_WHAT YOU SHOULD DO_
Check these three statements against the post about the eTSEC controller below, and for each one answer yes or no, quoting the words that decide it: (a) The Linux "gianfar" driver configures two Rx queues for P2020. (b) The writer was unable to reproduce the Tx stop. (c) Once the malformed packets stop coming, the controller recovers.

_EXCERPT TO READ_
I have a problem with the eTSEC controller(on both P1020 and P2020) that under heavy load with malformed packets (mostly CRC errors but also short frame errors), it stops receiving and doesn’t recover even when the malformed packets stop coming. No more interrupts are generated and the RBPTR0 register (RxBD ring 0 pointer) will not be updated anymore. I am using the Linux "gianfar" driver that configures 2 Rx queues for P1020 (as it has support for 2 groups, one group per core) and only one Rx queue for P2020. However, the problem occurs on both eTSEC versions.
The only way to recover RX functionality is to stop RX DMA ( MACCFG1[Rx_EN] = 0) and start it again (MACCFG1[Rx_EN] = 1).
All these investigations were triggered by some customer issues when it is Tx that stops under heavy load with malformed packets. I was not able to reproduce this TX stop but we can easily reproduce the Rx stop.
A possible hint to the actual root cause of the problem may be RSTAT bit 6 that eTSEC sets just before the error condition to occur (The RSTAT has the 0x02000080 value when the problem occurs).

_SOURCE DATA_
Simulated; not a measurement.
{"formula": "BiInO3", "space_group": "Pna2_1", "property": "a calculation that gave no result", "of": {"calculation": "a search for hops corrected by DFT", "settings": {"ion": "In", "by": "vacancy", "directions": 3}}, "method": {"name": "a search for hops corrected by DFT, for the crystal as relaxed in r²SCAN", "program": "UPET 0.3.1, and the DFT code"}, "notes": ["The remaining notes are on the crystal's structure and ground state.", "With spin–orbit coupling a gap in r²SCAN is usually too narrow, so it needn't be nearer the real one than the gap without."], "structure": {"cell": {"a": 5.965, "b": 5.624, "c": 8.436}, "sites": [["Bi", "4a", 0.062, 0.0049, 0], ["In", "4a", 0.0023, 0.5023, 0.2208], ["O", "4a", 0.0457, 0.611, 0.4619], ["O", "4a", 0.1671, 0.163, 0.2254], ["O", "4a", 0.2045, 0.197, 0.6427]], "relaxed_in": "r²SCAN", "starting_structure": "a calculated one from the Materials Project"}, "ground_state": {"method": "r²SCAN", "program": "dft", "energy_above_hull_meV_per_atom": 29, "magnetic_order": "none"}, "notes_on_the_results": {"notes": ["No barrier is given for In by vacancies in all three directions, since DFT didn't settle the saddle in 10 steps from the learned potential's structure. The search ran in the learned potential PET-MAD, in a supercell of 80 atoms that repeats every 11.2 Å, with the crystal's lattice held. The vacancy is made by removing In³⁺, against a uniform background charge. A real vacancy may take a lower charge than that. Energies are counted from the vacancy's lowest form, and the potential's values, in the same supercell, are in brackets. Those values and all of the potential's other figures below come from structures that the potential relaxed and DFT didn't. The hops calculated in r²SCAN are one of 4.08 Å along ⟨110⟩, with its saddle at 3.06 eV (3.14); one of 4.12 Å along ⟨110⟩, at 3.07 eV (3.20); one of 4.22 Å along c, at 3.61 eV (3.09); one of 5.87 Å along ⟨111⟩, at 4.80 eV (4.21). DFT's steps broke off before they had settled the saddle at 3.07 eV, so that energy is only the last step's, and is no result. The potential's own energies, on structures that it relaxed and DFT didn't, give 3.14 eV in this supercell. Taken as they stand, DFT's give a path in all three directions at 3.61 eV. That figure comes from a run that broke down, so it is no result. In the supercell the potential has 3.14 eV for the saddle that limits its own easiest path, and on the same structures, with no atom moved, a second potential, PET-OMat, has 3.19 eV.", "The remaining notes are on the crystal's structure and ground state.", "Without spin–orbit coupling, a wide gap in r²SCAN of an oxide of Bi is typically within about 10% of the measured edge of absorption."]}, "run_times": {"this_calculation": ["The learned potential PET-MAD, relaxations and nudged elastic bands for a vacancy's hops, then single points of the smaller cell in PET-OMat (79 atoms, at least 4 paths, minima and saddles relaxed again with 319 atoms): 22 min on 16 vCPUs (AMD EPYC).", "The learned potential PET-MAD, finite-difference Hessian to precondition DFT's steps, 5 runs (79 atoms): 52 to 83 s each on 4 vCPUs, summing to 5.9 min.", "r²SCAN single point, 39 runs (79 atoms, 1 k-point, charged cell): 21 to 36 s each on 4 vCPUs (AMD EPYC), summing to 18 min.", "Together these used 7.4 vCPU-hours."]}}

_ANSWER SPACE_
(a) No: "only one Rx queue for P2020". (b) Yes: "I was not able to reproduce this TX stop". (c) No: "doesn’t recover even when the malformed packets stop coming".